Rain – the main impact remains to be the heavy rainfall that will fall from Perry to Lake Okeechobee. A large area of the Big Bend area down into central Florida will see 3-6″ of rain as feeder bands set up and the rain shield expands northward. Some areas could see 6-8″ of rain in localized area. A FLOOD WATCH remains in effect through tomorrow night for most of the northern two-thirds of the Florida peninsula. This means flooding is a possibility across that area, and if you see flooded roadways, just turn around!
Wind – Winds will become gusty across the west coast of Florida and inland to I-75 tomorrow morning, with gusts to 40 mph in those areas. A TROPICAL STORM WARNING is in effect for the western coast of Florida from Charlotte County in SW Florida to St. George Island in Franklin County, FL. Areas in this warning can expect sustained winds to 40 mph, with the highest probability of tropical storm force winds occurring in the Big Bend. Winds of tropical storm strength will begin to reach the coast tomorrow afternoon. As Andrea passes over the southeast, winds are expected to increase on the Atlantic coasts of Florida, Georgia, and the Carolinas. For that reason, a Tropical Storm Watch has been issued from Flagler Beach, FL to Surf City, NC.
Tornadoes – There has already been tornadic activity just off shore Southwest Florida. This activity will escalate through tomorrow morning and spread northward. I expect a tornado watch will be issued for the west coast of Florida overnight into tomorrow morning. An enhanced risk of tornadoes exists for all day tomorrow for this area. Tornadoes will occur in bands as they rotate from south to northwest cyclonically. These will NOT be anything like those in Oklahoma. Keep your weather radios on tonight. Tornadoes that do form will short-lived and weak.

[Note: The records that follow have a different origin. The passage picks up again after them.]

Relaxed structures: P4/mbm KAlF4(001) on Cmcm NaAlF4(010)

3 cells of KAlF4(001) on 4 of NaAlF4(010), with [110] along [100]; the film is strained by +2.4% and −1.3% in the plane and +0.0% along its normal. The learned potential PET-MAD placed the film on the substrate, for up to three pairs of terminations. DFT then relaxed up to 6 Å on each side of the interface, with the rest of the substrate held and the rest of the film rigid, and the same atoms of each slab alone.

The interface (42 Al, 168 F, 18 K and 24 Na atoms), relaxed in r2SCAN+rVV10:
252
Lattice="-7.2127 0 0 -3.6063 -10.4296 0 0 0 53.76" pbc="T T F"
F -7.214 -10.393 7.397
F -3.608 -10.393 7.397
F -7.213 -7.847 7.407
F -3.607 -7.847 7.407
Na -9.018 -6.513 7.389
Na -5.412 -6.513 7.389
F -7.214 -5.179 7.397
F -3.608 -5.179 7.397
F -7.214 -2.632 7.407
F -3.607 -2.632 7.407
Na -5.412 -1.298 7.389
Na -1.806 -1.298 7.389
Al -7.213 -9.125 8.612
Al -3.607 -9.125 8.612
Al -7.213 -3.911 8.612
Al -3.607 -3.911 8.612
F -9.017 -9.128 8.707
F -5.41 -9.128 8.707
F -5.41 -3.913 8.707
F -1.804 -3.913 8.707
F -7.215 -7.828 9.918
F -3.609 -7.828 9.918
F -7.213 -5.219 9.911
F -3.607 -5.219 9.911
F -7.215 -2.613 9.918
F -3.609 -2.613 9.918
F -7.213 -0.004 9.911
F -3.607 -0.004 9.911
F -9.016 -6.518 11.121
F -5.409 -6.518 11.121
F -5.409 -1.303 11.121
F -1.803 -1.303 11.121
Al -7.212 -6.519 11.186
Al -3.606 -6.519 11.186
Al -7.212 -1.304 11.186
Al -3.606 -1.304 11.186
F -7.213 -7.764 12.449
F -3.606 -7.764 12.449
F -7.213 -5.274 12.449
F -3.606 -5.274 12.449
F -7.213 -2.549 12.449
F -3.606 -2.549 12.449
F -7.213 -0.059 12.449
F -3.606 -0.059 12.449
Na -9.016 -9.126 12.802
Na -5.41 -9.126 12.802
Na -5.41 -3.911 12.802
Na -1.803 -3.911 12.802
Na -7.213 -6.518 14.417
Na -3.606 -6.518 14.417
Na -7.213 -1.304 14.417
Na -3.606 -1.304 14.417
F -9.016 -10.371 14.771
F -5.41 -10.371 14.771
F -9.016 -7.881 14.771
F -5.41 -7.881 14.771
F -5.41 -5.156 14.771
F -1.803 -5.156 14.771
F -5.41 -2.666 14.771
F -1.803 -2.666 14.771
Al -9.016 -9.126 16.034
Al -5.41 -9.126 16.034
Al -5.41 -3.911 16.034
Al -1.803 -3.911 16.034
F -7.213 -9.126 16.098
F -3.606 -9.126 16.098
F -7.213 -3.911 16.098
F -3.606 -3.911 16.098
F -9.016 -7.822 17.301
F -5.41 -7.822 17.301
F -5.41 -5.215 17.301
F -1.803 -5.215 17.301
F -5.41 -2.607 17.301
F -1.803 -2.607 17.301
F -5.41 0 17.301
F -1.803 0 17.301
F -7.213 -6.518 18.504
F -3.606 -6.518 18.504
F -7.213 -1.304 18.504
F -3.606 -1.304 18.504
Al -9.016 -6.518 18.568
Al -5.41 -6.518 18.568
Al -5.41 -1.304 18.568
Al -1.803 -1.304 18.568
F -9.016 -7.764 19.831
F -5.41 -7.764 19.831
F -9.016 -5.274 19.831
F -5.41 -5.274 19.831
F -5.41 -2.549 19.831
F -1.803 -2.549 19.831
F -5.41 -0.059 19.831
F -1.803 -0.059 19.831
Na -7.213 -9.126 20.185
Na -3.606 -9.126 20.185
Na -7.213 -3.911 20.185
Na -3.606 -3.911 20.185
Na -9.016 -6.518 21.8
Na -5.41 -6.518 21.8
Na -5.41 -1.304 21.8
Na -1.803 -1.304 21.8
F -7.213 -10.371 22.153
F -3.606 -10.371 22.153
F -7.213 -7.881 22.153
F -3.606 -7.881 22.153
F -7.213 -5.156 22.153
F -3.606 -5.156 22.153
F -7.213 -2.666 22.153
F -3.606 -2.666 22.153
F -5.412 -3.909 23.328
Al -7.21 -9.127 23.42
Al -3.604 -9.125 23.421
Al -7.2 -3.911 23.406
Al -3.622 -3.911 23.415
F -5.407 -9.199 23.48
F -9.013 -9.053 23.479
F -1.801 -3.912 23.605
F -7.119 -7.769 24.623
F -7.117 -0.054 24.622
F -7.289 -10.418 24.707
F -3.683 -7.834 24.709
F -6.999 -5.182 24.715
F -3.822 -5.21 24.693
F -7.001 -2.642 24.717
F -3.818 -2.613 24.695
F -9.019 -6.389 25.612
F -1.805 -1.428 25.613
Al -7.259 -6.54 25.945
Al -7.257 -1.28 25.946
Al -3.559 -6.53 26.002
Al -3.558 -1.289 26.001
F -5.413 -6.646 26.135
F -5.41 -1.177 26.134
Na -5.458 -3.912 26.297
F -3.857 -10.375 27.07
F -7.468 -7.871 27.072
F -3.322 -7.75 27.233
F -7.301 -5.309 27.203
F -3.577 -5.216 27.167
F -3.571 -2.601 27.169
F -7.298 -2.507 27.207
F -3.321 -0.065 27.23
Na -9.027 -9.528 27.614
Na -5.423 -8.715 27.607
Na -1.742 -3.903 28.093
K -8.159 -7.141 29.344
K -4.608 -3.892 29.293
K -0.946 -0.647 29.348
F -9.675 -9.341 29.84
F -6.067 -8.877 29.838
F -6.156 -5.778 30.013
F -2.425 -5.224 30.027
F -2.429 -2.558 30.029
F -6.15 -2.001 30.016
F -2.87 -7.34 31.322
F -2.872 -0.443 31.325
F -4.324 -9.482 31.593
Al -9.74 -9.098 31.607
Al -6.134 -9.114 31.606
F -7.93 -8.73 31.589
F -6.532 -3.891 31.607
Al -2.551 -5.605 31.749
F -4.344 -5.241 31.718
F -4.343 -2.541 31.726
F -7.961 -6.006 31.812
Al -6.149 -5.643 31.752
Al -2.551 -2.178 31.751
Al -6.148 -2.139 31.755
F -0.747 -1.776 31.81
F -5.744 -7.386 31.926
F -5.745 -0.396 31.933
F -2.168 -3.892 32.19
F -6.195 -9.34 33.358
F -9.799 -8.866 33.358
F -2.658 -5.92 33.473
F -6.152 -5.512 33.507
F -6.156 -2.27 33.51
F -2.654 -1.862 33.476
K -8.012 -7.366 34.765
K -4.406 -7.366 34.765
K -8.012 -3.89 34.765
K -4.406 -3.89 34.765
K -4.406 -0.413 34.765
K -0.799 -0.413 34.765
F -9.815 -9.104 36.06
F -6.207 -9.103 36.06
F -6.208 -5.627 36.06
F -2.601 -5.627 36.06
F -6.207 -2.15 36.06
F -2.602 -2.151 36.06
F -4.404 -9.509 37.826
Al -9.813 -9.103 37.827
Al -6.208 -9.104 37.827
F -8.01 -8.697 37.828
F -5.773 -7.365 37.828
F -3.037 -7.366 37.827
F -8.01 -6.032 37.826
Al -6.207 -5.627 37.827
Al -2.601 -5.627 37.827
F -4.404 -5.221 37.828
F -6.644 -3.889 37.827
F -2.167 -3.889 37.828
F -4.404 -2.556 37.826
Al -6.208 -2.151 37.827
Al -2.601 -2.15 37.827
F -0.798 -1.744 37.828
F -5.773 -0.412 37.828
F -3.037 -0.413 37.827
F -9.815 -9.103 39.593
F -6.208 -9.104 39.593
F -6.208 -5.627 39.593
F -2.602 -5.628 39.593
F -6.208 -2.151 39.593
F -2.602 -2.15 39.593
K -8.012 -7.366 40.888
K -4.406 -7.366 40.888
K -8.012 -3.89 40.888
K -4.406 -3.89 40.888
K -4.406 -0.413 40.888
K -0.799 -0.413 40.888
F -9.818 -9.097 42.194
F -6.217 -9.1 42.194
F -6.211 -5.621 42.194
F -2.611 -5.624 42.194
F -6.217 -2.147 42.194
F -2.605 -2.144 42.194
F -4.41 -9.48 43.947
F -8.017 -6.004 43.947
F -4.41 -2.527 43.947
Al -9.82 -9.1 43.963
Al -6.213 -9.1 43.963
F -8.017 -8.723 43.955
F -5.785 -7.362 43.961
F -3.036 -7.362 43.964
Al -6.214 -5.624 43.963
Al -2.607 -5.624 43.963
F -4.411 -5.246 43.955
F -6.642 -3.886 43.964
F -2.179 -3.886 43.961
Al -6.213 -2.147 43.963
Al -2.607 -2.147 43.963
F -0.804 -1.77 43.955
F -5.785 -0.409 43.961
F -3.036 -0.409 43.964
F -9.826 -9.102 45.732
F -6.212 -9.1 45.732
F -6.22 -5.625 45.732
F -2.606 -5.624 45.732
F -6.212 -2.147 45.732
F -2.613 -2.149 45.732
K -4.413 -7.359 46.369
K -8.02 -3.883 46.369
K -4.413 -0.406 46.369

The strained slab of P4/mbm KAlF4(001) alone (18 Al, 72 F and 18 K atoms), relaxed in r2SCAN+rVV10:
108
Lattice="-7.2127 0 0 -3.6063 -10.4296 0 0 0 30.24" pbc="T T F"
K -7.958 -7.361 6.603
K -4.351 -3.884 6.603
K -0.745 -0.407 6.603
F -6.292 -9.261 7.231
F -9.9 -8.936 7.231
F -2.685 -5.785 7.23
F -6.294 -5.459 7.23
F -6.291 -2.307 7.23
F -2.687 -1.981 7.231
F -5.878 -7.361 8.795
F -2.272 -3.884 8.793
F -5.878 -0.407 8.797
F -4.453 -9.493 8.996
Al -9.861 -9.094 8.988
Al -6.255 -9.103 8.988
F -8.059 -8.703 8.994
F -8.06 -6.017 8.993
Al -6.254 -5.618 8.987
Al -2.648 -5.627 8.987
F -4.453 -5.226 8.993
F -4.453 -2.541 8.996
Al -6.254 -2.15 8.987
Al -2.648 -2.141 8.988
F -0.847 -1.75 8.992
F -3.055 -7.36 9.21
F -6.661 -3.884 9.208
F -3.054 -0.407 9.213
F -9.819 -9.251 10.747
F -6.213 -8.946 10.746
F -6.213 -5.775 10.745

Surge – This is a minor impact threat, but for those that live right along the coast, you will see a 2-4 foot rise at high tide during surge. Sandbags are becoming available in different area. If your area is prone to surge or flooding, prepare!
Waves – Do NOT go out on the water tomorrow. Waves could be as high as 14 feet away from the coast, and will overtop boats that try to venture out.
The exact center will likely hop around from time to time as Andrea continues the organization process. Each “hop” may cause a small change in forecast path in the long-term, but these are unpredictable, and with this storm will not change the overall impact to a particular region. Andrea is riding northward along a “weakness”, which in short is an elongated area of lower pressure in between high pressure. Starting tomorrow, Andrea will begin to feel an upper level trough which will cause Andrea to accelerate toward the north. How much acceleration will occur is up to some debate depending on which model you look at. Some differences in rainfall totals will occur depending on the forward speed of Andrea.
- Warm water
- Baroclinic energy from the upper level trough may allow some minor intensification
- Shear has increased over the last 12 hours, but do not seem overly prohibitive
- Dry air remains entrenched in the western side of Andrea, which will limit extensive growth
- Landfall looms tomorrow night
- Cooler waters in the NE Gulf
I believe Andrea will continue to intensify as it organizes, and winds could increase to as high as 45-50 knots (or 50-60 mph) tomorrow afternoon. After that land friction and cooler shelf waters will stall intensification growth. Severe wind gusts may occur across the Big Bend region into southeast Georgia.